* What needs to be done:
Check each statement against the forum thread about reading files from a bucket. For each one, reply yes or no according to whether it agrees with the thread, and quote the words that decide it.
1. A single API call can download several objects.
2. The column names differ from one csv to another.
3. Reading multiple files requires getting a listing of the files first.
-------- Passage for review --------
Reputation: 3667
I have a bucket with various files. I am only interested in pulling files that begin with the word 'member' and storing each member file in a list to be concated further into a dataframe.
Currently I am pulling data like this:
import boto3
my_bucket = s3.Bucket('my-bucket')
obj = s3.Object('my-bucket','member')
file_content = obj.get()['Body'].read().decode('utf-8')
df = pd.read_csv(file_content)
How ever this is only pulling the member file. I have member files that look like this 'member_1229013','member_2321903'
etc.
How can I read in all the 'member' files, save the data in a list so I can concat later. All column names are the same in all csv's
Upvotes: 1
Views: 234
Reputation: 269101
You can only download/access one object per API call.
I normally recommend downloading the objects to a local directory, and then accessing them as normal local files. Here is an example of how to download an object from Amazon S3:
import boto3
s3 = boto3.client('s3')
s3.download_file('mybucket', 'hello.txt', '/tmp/hello.txt')
See: download_file()
documentation
If you want to read multiple files, you will first need to obtain a listing of the files (eg with list_objects_v2()
, and then access each object individually.
One tip for boto3... There are two ways to make calls: via a Resource (eg using s3.Object()
or s3.Bucket()
) or via a Client, which passes everything as parameters.
Upvotes: 1
-------- Source information --------
H 2.52 1.48 14.59
H -1.495 3.73 14.559
H 3.91 7.708 14.648
H 2.873 6.3 14.885
H 4.176 1.211 15.143
H 7.415 1.554 15.08
H 1.428 3.692 15.109
H -2.274 5.235 15.059
C 3.213 1.64 15.43
C -2.057 4.211 15.372
C 3.614 6.937 15.375
H -3.841 7.674 15.595
N 3.346 3.042 15.749
N 6.788 3.494 15.673
N 4.75 6.164 15.818
C 7.051 2.099 15.966
C 2.056 3.65 16.013
Hf 4.959 4.176 16.249
H -1.379 4.252 16.243
H 3.12 7.461 16.21
H 2.82 1.065 16.284
H 6.142 1.591 16.311
H 2.169 4.679 16.377
C 5.78 7.024 16.369
H 7.806 1.983 16.76
H 1.492 3.095 16.78
H -3.462 6.436 16.8
H 5.392 7.674 17.168
N 5.108 4.012 18.281
H 7.175 4.391 18.32
H 3.081 3.583 18.631
C 6.339 4.237 19.007
C 4.006 3.759 19.183
H 6.593 3.377 19.647
H 6.277 5.119 19.664
H 4.191 2.872 19.809
H 3.832 4.604 19.868

A slab (C104H56HfN4), relaxed in r2SCAN+rVV10 with the first 48 atoms held:
165
Lattice="10.0616 0 0 -5.0308 8.7136 0 0 0 27.5" pbc="T T F"
H 1.258 0.726 6
H 3.773 0.726 6
H 6.288 0.726 6
H 8.804 0.726 6
H 0 2.905 6
H 2.515 2.905 6
H 5.031 2.905 6
H 7.546 2.905 6
H -1.258 5.083 6
H 1.258 5.083 6
H 3.773 5.083 6
H 6.288 5.083 6
H -2.515 7.261 6
H 0 7.261 6
H 2.515 7.261 6
H 5.031 7.261 6
C 1.258 0.726 7.101
C 3.773 0.726 7.101
C 6.288 0.726 7.101
C 8.804 0.726 7.101
C 0 2.905 7.101
C 2.515 2.905 7.101
C 5.031 2.905 7.101
C 7.546 2.905 7.101
C -1.258 5.083 7.101
C 1.258 5.083 7.101
C 3.773 5.083 7.101
C 6.288 5.083 7.101
C -2.515 7.261 7.101
C 0 7.261 7.101
C 2.515 7.261 7.101
C 5.031 7.261 7.101
C 0 0 7.614
C 2.515 0 7.614
C 5.031 0 7.614
C 7.546 0 7.614
C -1.258 2.178 7.614
C 1.258 2.178 7.614
C 3.773 2.178 7.614
C 6.288 2.178 7.614
C -2.515 4.357 7.614
C 0 4.357 7.614
C 2.515 4.357 7.614
C 5.031 4.357 7.614
C -3.773 6.535 7.614
C -1.258 6.535 7.614
C 1.258 6.535 7.614
C 3.773 6.535 7.614
C 0 0 9.155
C 2.515 0 9.155
C 5.031 0 9.155
C 7.546 0 9.155
C -1.258 2.179 9.155
C 1.258 2.178 9.155
C 3.773 2.178 9.155
C 6.289 2.179 9.155
C -2.515 4.357 9.155
C 0 4.357 9.155
C 2.515 4.357 9.155
C 5.031 4.357 9.155
C -3.773 6.535 9.155
C -1.258 6.535 9.155
C 1.258 6.535 9.155
C 3.773 6.535 9.155
C 0 1.452 9.667
C 2.515 1.452 9.668
C 5.031 1.452 9.667
C 7.546 1.452 9.668
C -1.258 3.631 9.668
C 1.257 3.631 9.667
C 3.773 3.631 9.667
C 6.289 3.631 9.668
C -2.515 5.809 9.668
C 0 5.809 9.668
C 2.515 5.809 9.667
C 5.031 5.809 9.668
C -3.773 7.987 9.667
C -1.258 7.988 9.667
C 1.258 7.987 9.666
C 3.773 7.988 9.668
C 0 1.453 11.214
C 2.515 1.452 11.215
C 5.031 1.452 11.215
C 7.547 1.453 11.215
C -1.258 3.63 11.215
C 1.257 3.63 11.214
C 3.773 3.631 11.214
C 6.289 3.631 11.216
C -2.515 5.809 11.216
C 0 5.809 11.216
C 2.515 5.809 11.216
C 5.031 5.809 11.216
C -3.773 7.987 11.214
C -1.258 7.988 11.214
C 1.258 7.987 11.212
C 3.773 7.988 11.216
C 1.257 0.726 11.7
C 3.773 0.726 11.701
C 6.289 0.725 11.699
C 8.804 0.727 11.703
C 0 2.904 11.703
C 2.515 2.905 11.701
C 5.03 2.905 11.701
C 7.547 2.904 11.704
C -1.258 5.082 11.705
C 1.258 5.082 11.702
C 3.773 5.083 11.702
C 6.289 5.083 11.703
C -2.516 7.262 11.701
C 0.001 7.262 11.699
C 2.515 7.262 11.701
C 5.031 7.262 11.702
H 1.252 0.724 12.802
H 3.776 0.724 12.807
H 6.291 0.719 12.803
H 8.804 0.732 12.808
H 0.002 2.903 12.809
H 2.512 2.91 12.805
H 5.025 2.908 12.805
H 7.553 2.904 12.808
H -1.261 5.078 12.809
H 1.26 5.077 12.807
H 3.773 5.082 12.807
H 6.29 5.083 12.808
H -2.518 7.263 12.806
H 0.005 7.268 12.801
H 2.512 7.263 12.807
H 5.032 7.263 12.808
H 2.398 1.527 14.608
H 6.043 1.922 14.585
H -1.11 6.87 14.713
H 0.373 5.92 14.844
H 7.708 0.098 15.088
H 2.732 3.967 15.133
H 0.955 0.721 15.232
H 6.36 3.544 15.212
C -0.478 6.303 15.413
C 1.728 1.453 15.478
C 6.423 2.479 15.453
N 7.781 2.105 15.773
N 1.144 2.731 15.812
C 7.905 0.68 16.002
C 2.165 3.735 16.048
N -1.217 5.228 16.03
H -3.099 6.201 16.023
H -0.096 7.025 16.155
--------
* Finished task:
1. No: "You can only download/access one object per API call."
2. No: "All column names are the same in all csv's"
3. Yes: "If you want to read multiple files, you will first need to obtain a listing of the files"